Sasha Lawson: Sasha Lawson is a Computer Science major with concentration in Data Science and Artificial Intelligence and a minor in Mathematics in the department of Computer Science and Engineering at the University of Arkansas – Fort Smith. He has completed relevant coursework for the proposed project by completing CS 3113 – Artificial Intelligence, CS 3323 – Computer Graphics, and CS 4333 – Machine Learning. He also obtained relevant experience through his internship at ArcBest Technologies as a Software Developer Intern. His responsibilities will include the development of a machine learning model to learn the proper actions for a given exercise. Additionally, he will develop required back-end systems to support the dashboard webpage.
Sam Donaldson: Sam Donaldson is a Computer Science major with concentration in Data Science and Artificial Intelligence and a minor in Mathematics in the department of Computer Science and Engineering at the University of Arkansas – Fort Smith. He has completed relevant coursework for the proposed project by completing CS 3113 – Artificial Intelligence, CS 4343 – Natural Language Processing, CS 2033 – Web Systems, CS 4003 – Software Engineering, CS 3323 – Computer Graphics, and CS 2043 – Database Systems II. He also obtained relevant experience through his internship at ArcBest Technology as a Software Developer Intern. His responsibilities will be the development of a machine learning model, front-end development of the website, and back-end development of the database and API.
Noah Buchanan: Noah Buchanan is a Computer Science major with concentration in Data Science and Artificial Intelligence and a minor in mathematics in the department of Computer Science and Engineering at the University of Arkansas – Fort Smith.
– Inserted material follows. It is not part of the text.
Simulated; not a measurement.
{"series": "A free film of a compound in the phase tetragonal (P4₂/nmc) with (100) faces, 3 layers of cations thick, at its crystal's own lattice, bare", "what_changes": "the compound", "about": "These values are gathered from the members' own records, and the series may have further members that aren't given here. A pair of members is compared in the methods that have both. The methods disagree on it if two put it in opposite orders, each by more than any stated margin, and it's otherwise too close to tell if one is within that margin. Signs are counted likewise. A percentage is null where the mean size is within the margin. Agreement between methods doesn't show that they're right.", "quantities": [{"quantity": "the film's energy over the compound's usual crystal, in meV per cation", "methods_and_checks": ["Single points, in VASP unless another code is named, on r²SCAN+rVV10 structures that the learned potential PET-MAD searched, at 0 K with static nuclei. One-shot HSE06 is HSE06's energy and levels on r²SCAN+rVV10's orbitals, without self-consistency. r²SCAN+rVV10's shifts of the outer atoms, against 18 from diffraction on TiO2, Al2O3, MgO and ZnO: 64% off on average (our mark is 40%), and 12 are too large in size; 16 of 18 have the right sign. This missed our marks. The check of bare surface energies against measurements is pending. A search with twice the effort, from another seed, found a lower form, by over 0.02 J/m², in 0 of 39 bare films that keep their phase. The largest gain was 0.00 J/m², or 0% of their mean surface energy."], "members": [{"member": "HfO2", "note": "It has left its phase, as it was cut.", "r²SCAN+rVV10": 1497.5, "r²SCAN": 1323.4, "PBEsol": 1244.2, "LDA": 1435.1, "one-shot HSE06": 1214.9, "HSE06": 1212.8}, {"member": "ZrO2", "note": "It has left its phase, as it was cut.", "r²SCAN+rVV10": 1308.5, "r²SCAN": 1139.7, "PBEsol": 1087.3, "LDA": 1300.4, "one-shot HSE06": 1050.1, "HSE06": 1051.8}, {"member": "Hf0.5Zr0.5O2", "note": "It has left its phase, as it was cut.", "r²SCAN+rVV10": 1426.9, "r²SCAN": 1258.7, "PBEsol": 1190.0, "LDA": 1380.5, "one-shot HSE06": 1165.3, "HSE06": 1164.0}], "agreement": {"margin": 3.0, "all methods": {"on_each_member's_sign": {"agree": 3, "disagree": 0}, "on_each_pair's_order": {"agree": 3, "disagree": 0}}, "r²SCAN against r²SCAN+rVV10": {"on_each_member's_sign": {"agree": 3, "disagree": 0}, "on_each_pair's_order": {"agree": 3, "disagree": 0}, "mean_difference": -170.0, "mean_absolute_difference_as_percent_of_the_mean_size": 12.1, "mean_absolute_difference_in_changes_between_members_as_percent_of_their_mean_size": 3.1}, "PBEsol against r²SCAN+rVV10": {"on_each_member's_sign": {"agree": 3, "disagree": 0}, "on_each_pair's_order": {"agree": 3, "disagree": 0}, "mean_difference": -237.0, "mean_absolute_difference_as_percent_of_the_mean_size": 16.8, "mean_absolute_difference_in_changes_between_members_as_percent_of_their_mean_size": 17.0}, "LDA against r²SCAN+rVV10": {"on_each_member's_sign": {"agree": 3, "disagree": 0}, "on_each_pair's_order": {"agree": 3, "disagree": 0}, "mean_difference": -39.0, "mean_absolute_difference_as_percent_of_the_mean_size": 2.8, "mean_absolute_difference_in_changes_between_members_as_percent_of_their_mean_size": 28.7}, "one-shot HSE06 against r²SCAN+rVV10": {"on_each_member's_sign": {"agree": 3, "disagree": 0}, "on_each_pair's_order": {"agree": 3, "disagree": 0}, "mean_difference": -268.0, "mean_absolute_difference_as_percent_of_the_mean_size": 19.0, "mean_absolute_difference_in_changes_between_members_as_percent_of_their_mean_size": 12.8}, "HSE06 against r²SCAN+rVV10": {"on_each_member's_sign": {"agree": 3, "disagree": 0}, "on_each_pair's_order": {"agree": 3, "disagree": 0}, "mean_difference": -268.0, "mean_absolute_difference_as_percent_of_the_mean_size": 19.0, "mean_absolute_difference_in_changes_between_members_as_percent_of_their_mean_size": 14.8}}}, {"quantity": "the film's gap, in eV", "methods_and_checks": ["Single points, in VASP unless another code is named, on r²SCAN+rVV10 structures that the learned potential PET-MAD searched, at 0 K with static nuclei. One-shot HSE06 is HSE06's energy and levels on r²SCAN+rVV10's orbitals, without self-consistency. The crystals' ionisation energies in HSE06, one-shot or self-consistent, against 9 from photoemission on oxides and GaN: 7% off on average (our mark is 10%), and 3 are too large in size; the changes between them are 71% off (mark 50%), and 24 of 27 go the right way. This missed our marks. A search with twice the effort, from another seed, found a lower form, by over 0.02 J/m², in 0 of 39 bare films that keep their phase. The largest gain was 0.00 J/m², or 0% of their mean surface energy. One-shot gaps are wider than self-consistent ones by 10% in TiO2, 33% in CeO2, and within 5% of them in our other compounds that had both."], "members": [{"member": "HfO2", "note": "It has left its phase, as it was cut.", "r²SCAN+rVV10": 4.11, "one-shot HSE06": 5.23, "HSE06": 5.1}, {"member": "ZrO2", "note": "It has left its phase, as it was cut.", "r²SCAN+rVV10": 4.39, "one-shot HSE06": 5.58, "HSE06": 5.47}, {"member": "Hf0.5Zr0.5O2", "note": "It has left its phase, as it was cut.", "r²SCAN+rVV10": 4.02, "one-shot HSE06": 5.23, "HSE06": 5.11}], "agreement": {"margin": 0.05, "all methods": {"on_each_member's_sign": {"agree": 3, "disagree": 0}, "on_each_pair's_order": {"agree": 2, "disagree": 0, "too_close_to_tell": 1}}, "one-shot HSE06 against r²SCAN+rVV10": {"on_each_member's_sign": {"agree": 3, "disagree": 0}, "on_each_pair's_order": {"agree": 2, "disagree": 0, "too_close_to_tell": 1}, "mean_difference": 1.17, "mean_absolute_difference_as_percent_of_the_mean_size": 28.1, "mean_absolute_difference_in_changes_between_members_as_percent_of_their_mean_size": 24.3}, "HSE06 against r²SCAN+rVV10": {"on_each_member's_sign": {"agree": 3, "disagree": 0}, "on_each_pair's_order": {"agree": 2, "disagree": 0, "too_close_to_tell": 1}, "mean_difference": 1.05, "mean_absolute_difference_as_percent_of_the_mean_size": 25.2, "mean_absolute_difference_in_changes_between_members_as_percent_of_their_mean_size": 27.0}}}]}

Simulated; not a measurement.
{"material": "amorphous Sb₁₈Te₄₈.₄Se₃₃.₆", "family": "chalcogenide glasses", "design": {"Ge": 0, "As": 0, "Sb": 18, "Si": 0, "Ga": 0, "chalcogens": {"Te": 59, "Se": 41}}, "nominal_atomic_percent": {"Sb": 18, "Te": 48.38, "Se": 33.62}, "method": "One small cell of this glass, which a learned potential quenched from the melt. r²SCAN-D3 in the DFT code relaxed the atoms without spin, in a cell whose volume the potential had set, and HSE06 was run on the result. A gap lies between a cell's highest filled and lowest empty levels at Γ. The gap without tail states leaves about four orbitals per hundred atoms out of each band. The formation energy is from the elements' crystals, with no correction. The quench is many orders of magnitude faster than any real melt's, and the glass has no hydrogen or pores, so a deposited film may be denser or lighter. This composition may crystallise or unmix when it is really melted. In tests r²SCAN-D3 lowered the potential's resting cells by 20 to 75 meV/atom, so the potential's structures are approximate. No glass with Sb and without Ge was compared with measurements. In such selenides this potential has given Sb four Se at 2.72 Å, where measured Ge–Ga–Sb–Se glasses have three at 2.58 Å, so this network may be its artefact.", "check_against_measurements": "None of these values has been checked against measurements.", "atoms_in_the_cell": {"Sb": 14, "Se": 26, "Te": 37}, "shows_crystalline_order": false, "formation_energy_ev_per_atom": -0.013, "r2scan_gap_ev": 0.26, "r2scan_gap_without_tail_states_ev": 0.821, "hse06_gap_ev": 0.417, "hse06_gap_without_tail_states_ev": 1.098, "relaxation": {"converged": true, "steps": 13, "energy_change_ev": -2.777, "largest_force_left_ev_per_angstrom": 0.041}, "structure_from_the_learned_potential": {"cubic_cell_side_angstrom": 13.682, "positions_angstrom": {"Sb": [[11.731, 3.857, 8.055], [0.804, 10.81, 5.65], [11.202, 7.2, 6.039], [6.541, 8.987, 9.866], [10.516, 7.909, 0.326], [7.985, 11.949, 11.584], [3.411, 9.015, 7.933], [6.732, 5.098, 10.678], [10.406, 11.549, 1.373], [6.118, 12.117, 2.391], [10.345, 5.975, 10.875], [8.701, 9.451, 4.402], [8.771, 13.549, 4.697], [4.191, 8.822, 0.098]], "Se": [[10.681, 1.94, 4.249], [12.248, 9.656, 1.117], [0.134, 3.615, 6.479], [12.43, 6.156, 9.007], [4.63, 0.431, 3.344], [1.757, 7.835, 0.139], [8.329, 10.999, 9.219], [6.697, 11.601, 4.905], [8.308, 9.894, 1.623], [3.374, 10.762, 6.007], [8.383, 6.412, 9.149], [0.573, 8.729, 4.077], [0.763, 12.563, 3.707], [5.797, 8.355, 7.3], [8.282, 5.709, 12.71], [3.981, 9.835, 2.516], [10.444, 11.85, 12.359], [10.265, 7.426, 3.607], [9.41, 1.14, 8.044], [10.709, 8.443, 11.447], [4.968, 6.956, 10.956], [7.187, 9.64, 12.455], [8.272, 0.019, 2.125], [9.306, 8.689, 6.943], [10.125, 4.857, 6.27], [4.471, 10.617, 9.763]], "Te": [[0.508, 10.423, 10.81], [6.825, 3.409, 4.132], [13.583, 1.094, 5.997], [12.592, 9.782, 8.605], [1.256, 7.82, 11.316], [1.193, 3.713, 2.577], [6.069, 1.34, 9.872], [7.203, 2.381, 7.479], [4.319, 4.737, 7.77], [1.528, 2.102, 12.488], [0.086, 0.065, 8.569], [11.356, 12.276, 8.453], [5.089, 4.47, 1.106], [5.759, 7.781, 3.981], [10.785, 11.505, 4.542], [1.641, 6.951, 5.523], [3.906, 0.455, 6.531], [1.989, 4.533, 9.265], [3.438, 11.315, 12.531], [5.333, 0.505, 13.062], [1.873, 11.634, 1.395], [6.963, 2.739, 13.493], [3.001, 5.7, 3.328], [3.678, 3.077, 5.624], [9.337, 3.523, 2.823], [12.077, 1.947, 11.3], [9.261, 1.699, 10.597], [3.335, 1.386, 1.203], [0.001, 12.96, 13.365], [12.469, 0.739, 1.733], [6.995, 5.76, 5.568], [12.6, 5.337, 2.78], [3.344, 0.801, 9.206], [12.35, 5.703, 0.057], [10.761, 2.23, 0.1], [6.688, 6.776, 1.482], [3.049, 4.358, 11.832]]}}, "structure_relaxed_by_dft": {"cubic_cell_side_angstrom": 13.682, "positions_angstrom": {"Sb": [[11.731, 3.83, 7.974], [0.712, 10.987, 5.486], [11.041, 6.986, 5.798], [6.874, 8.717, 9.955], [10.517, 8.135, 0.422], [7.889, 11.754, 11.732], [3.418, 9.043, 8.252], [7.318, 5.005, 10.949], [10.192, 11.782, 1.523], [6.125, 12.143, 2.259], [10.885, 6.121, 10.849], [8.536, 9.519, 4.498], [8.575, 0.059, 4.687], [4.392, 8.705, 13.515]], "Se": [[10.684, 1.849, 4.089], [12.085, 9.938, 1.474], [13.669, 3.608, 6.194], [12.626, 6.144, 8.825], [4.744, 0.733, 3.302], [1.881, 7.773, 13.596], [8.459, 10.863, 9.372], [6.524, 11.713, 4.782], [8.103, 10.13, 1.674], [3.203, 10.617, 6.159], [8.671, 6.658, 9.35], [0.143, 8.711, 4.288], [1.43, 12.506, 3.366], [5.889, 8.699, 7.375], [8.53, 5.641, 13.152], [4.011, 9.739, 2.207], [10.325, 11.841, 12.541], [9.808, 7.26, 3.514], [9.162, 1.193, 8.11], [11.316, 8.503, 11.605], [5.216, 6.543, 10.708], [7.437, 9.267, 12.511], [8.159, 0.234, 2.105], [9.569, 8.76, 6.935], [9.895, 4.707, 6.429], [4.76, 10.633, 9.938]], "Te": [[0.963, 10.269, 10.315], [6.724, 3.524, 4.142], [13.492, 1.048, 5.911], [12.616, 9.751, 8.395], [1.594, 7.595, 11.108], [1.098, 3.805, 2.552], [5.869, 2.014, 10.146], [7.101, 2.769, 7.798], [4.315, 4.737, 7.563], [1.355, 1.814, 12.224], [13.654, 0.251, 8.564], [11.476, 12.214, 8.889], [4.609, 4.691, 0.88], [5.511, 7.713, 4.022], [10.518, 11.669, 4.7], [1.48, 6.967, 5.579], [4.134, 0.4, 6.483], [2.075, 3.667, 8.958], [3.563, 11.226, 12.247], [5.026, 0.8, 13.16], [1.781, 11.143, 1.234], [6.699, 3.045, 0.007], [2.926, 5.827, 3.514], [3.686, 3.002, 5.485], [9.263, 3.557, 2.843], [12.205, 2.015, 11.287], [9.285, 1.368, 10.666], [3.117, 1.346, 1.404], [13.643, 12.911, 13.17], [12.362, 0.564, 1.565], [6.794, 5.823, 5.713], [12.368, 5.13, 2.954], [3.664, 0.568, 9.178], [12.488, 6.105, 0.399], [10.885, 2.419, 0.028], [6.551, 6.679, 1.579], [2.866, 4.288, 11.499]]}}, "run_times": ["a learned potential's quench at 0.5 K/ps in LAMMPS, 4 melts to a run, 4 runs (399 to 401 atoms): 4,435 to 6,741 s each on 4 vCPUs (AMD EPYC).", "a learned potential's quench of 6 small cells in LAMMPS (80 atoms): 266 s on 4 vCPUs (AMD EPYC).", "r²SCAN-D3 relaxation, 6 runs (77 to 80 atoms): 111 to 941 s each on 16 vCPUs (AMD EPYC, Intel Xeon).", "r²SCAN-D3 single point, 6 runs (77 to 80 atoms): 8 to 38 s each on 16 vCPUs (AMD EPYC, Intel Xeon).", "HSE06 single point, 6 runs (77 to 80 atoms): 30 to 93 s each on 16 vCPUs (AMD EPYC, Intel Xeon)."]}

He has completed relevant coursework for the proposed project by completing CS 3113 – Artificial Intelligence, CS 4333 – Machine Learning, CS 2033 – Web Systems, CS 4003 – Software Engineering, and CS 2043 – Database Systems II, CS 4373 – Information Retrieval, CS 4363 – Internet of Things Development. His responsibilities will include the development of our proposed model, front-end development, back-end development, and development of our API.
Our project was supervised by Professor Israel Cuevas and Professor Andrew Mackey in the department of Computer Science and Engineering at the University of Arkansas – Fort Smith.